Strolling in that leisurely Near Eastern way down the street was a mother and daughter. One didn't have to know the pair intimately to surmise with confidence that the coincidence of schnaz and jaw were not accidents.
The mother must surely have been something of a looker in her day and her hennad faux red hair was nonetheless shiny and full as she proudly carried it atop her well-proportioned and attractive middle-aged frame.
The daughter may well be a looker in her day, which is today, but it's a moot point since no one is allowed to look: She is has decided to be "muhajaba" (veiled) and that means "no looking."
"She has decided to hold out for a man who will marry her for her moral character rather than for her body" will be how her mullah would answer if queried. But the reality is that all her friends do it and so do all their friends. Whether she wants to be loved for her character or her face, she is going to wear the trapping of her generation. This means that, for the rest of her life, the colors available to her from the entire range of the ROYGBIV spectrum, include Black, Brown, and off white, the latter being frowned upon but still common enough in liberal Syria.

_Task to carry out_:
Using the passage about a mother and daughter walking down the street, name the three colors that it says will be available to the daughter for the rest of her life.

_Input data_:
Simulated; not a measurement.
{"formula": "Rb4U3Si4O17", "space_group": "C2/m", "property": "orbital make-up of the electronic states", "method": {"name": "r²SCAN+U (U = 1 eV on uranium), with Löwdin's projections of the states", "program": "dft", "known_error": "We haven't tested it with a U on an f shell, and without a U another choice of orbitals often changes a share by 10 to 60% of itself, and typically moves a centre by 0.1 eV, or by 0.3 for an early metal's d and 0.7 for a metal's p."}, "notes": ["The DFT code projects the states on free atoms' orbitals, made orthogonal by Löwdin's method, and our own script averages over energy, so counts and shares are approximate.", "A shell's centre is the mean energy of the middle 80% of its filled states, over all its element's atoms, and its marks are the means around their 10% and 90% points. Its count includes its share of the bonds, so a formally empty shell has one too.", "What a shell has below the lowest energy that is counted, as in the 2s bands of N, O and F, is left out, so its count can be short.", "Energies are from the valence-band top, and states are counted down to −12 eV, or −17 for Rb 4p. A shell may have gaps between its marks, so its centre is a mean and needn't be a level. Weight in a distant band can pull a mark far out, and the centre too.", "The U lowers the filled states of the shell that it acts on and raises the empty ones, so these figures depend on its size.", "In reality the 5f states of U are much changed by spin–orbit coupling and by correlation, which are left out, so their figures are only a rough guide.", "The shares of the highest filled and the lowest empty state are means over any states that are degenerate with them. Those within 0.3 eV can differ, since a flatter band nearby can outweigh that state.", "The rest of the states lies in shells that aren't named, such as most elements' outer s, or in no orbital, as between the atoms. Most metals' empty p shells aren't projected on, so their neighbours' counts and shares take in part of that weight.", "The d shell of U is wide enough to take in part of the neighbours' states, so its weight in the filled states can be too high.", "These states are calculated without spin–orbit coupling, which would split Rb 4p.", "The remaining notes are on the crystal's structure and ground state.", "The ground state's moments on uranium are the spins alone, without the orbital moments that spin–orbit coupling brings. The real moments on uranium, and their order, may be quite different, or they may vanish.", "In our tests on UO₂, CeO₂ and CeF₃, the gap in r²SCAN+U was about 1 to 3 eV too narrow (against the measured gaps in Chen and Kaltsoyannis, J. Phys. Chem. C 126, 11426, 2022; Lukens et al., Chemical Science, 2023; and Itoh et al., Journal of Luminescence, 2009).", "With spin–orbit coupling a gap in r²SCAN+U is usually too narrow, so it needn't be nearer the real one than the gap without.", "r²SCAN+U can choose the wrong magnetic order, or give one to a crystal that really has none."], "caution": "The crystal's structure or ground state is in some doubt; see the notes after the results.", "values": {"filled_shells": {"Rb 4p": {"electrons_per_atom": 6.0, "centre_eV": -11.47, "lower_mark_eV": -11.7, "upper_mark_eV": -11.3}, "U 6d": {"electrons_per_atom": 1.5, "centre_eV": -5.34, "lower_mark_eV": -7.3, "upper_mark_eV": -3.8}, "U 5f": {"electrons_per_atom": 2.6, "centre_eV": -2.37, "lower_mark_eV": -5.0, "upper_mark_eV": -0.1}, "Si 3p": {"electrons_per_atom": 0.9, "centre_eV": -6.27, "lower_mark_eV": -8.5, "upper_mark_eV": -4.3}, "O 2p": {"electrons_per_atom": 4.9, "centre_eV": -4.56, "lower_mark_eV": -7.2, "upper_mark_eV": -3.0}}, "shares_within_0.3_eV_of_the_valence_band_top_percent": {"U 5f": 91, "O 2p": 7, "the rest": 2}, "shares_within_0.3_eV_of_the_conduction_band_bottom_percent": {"U 5f": 90, "O 2p": 6, "U 6d": 1, "Si 3p": 1, "the rest": 2}, "shares_of_the_highest_filled_state_percent": {"U 5f": 90, "O 2p": 8, "the rest": 2}, "shares_of_the_lowest_empty_state_percent": {"U 5f": 87, "O 2p": 8, "Si 3p": 1, "the rest": 4}}, "structure": {"cell": {"a": 11.516, "b": 7.557, "c": 11.747, "beta": 108.05}, "sites": [["Rb", "4i", 0.3042, 0, 0.4817], ["Rb", "4i", 0.345, 0, 0.0674], ["U", "2a", 0, 0, 0], ["U", "4i", 0.0554, 0, 0.6869], ["Si", "8j", 0.1578, 0.2951, 0.2365], ["O", "2c", 0, 0, 0.5], ["O", "4i", 0.1074, 0, 0.8667], ["O", "4i", 0.3932, 0, 0.7844], ["O", "8j", 0.0871, 0.2001, 0.3203], ["O", "8j", 0.1281, 0.2061, 0.1054], ["O", "8j", 0.197, 0.2024, 0.69]], "relaxed_in": "r²SCAN+U (U = 1 eV on uranium)", "starting_structure": "a guess, made by putting other elements into another crystal's structure, and relaxing or resizing it with learned potentials"}, "ground_state": {"method": "r²SCAN+U", "program": "dft", "energy_above_hull_meV_per_atom": 11, "magnetic_order": "antiferromagnetic"}, "notes_on_the_results": {"notes": ["The highest energy at which Rb 4p holds most of the states is −11.26 eV, and the next band begins 1.35 eV above that.", "The remaining notes are on the crystal's structure and ground state.", "The electrons with a U may settle in several states, and this is the lowest that a search found in this cell.", "The ground state's band edges weren't searched for again with spin–orbit coupling, so its gap with that may be too wide."]}, "run_times": {"this_property": ["r²SCAN+U single point with density of states (56 atoms, 48 k-points, 320-point k-mesh for the density of states, spin-polarised): 16 min on 16 vCPUs (Intel Xeon)."]}}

_Response for this exercise_:
Black, brown, and off white.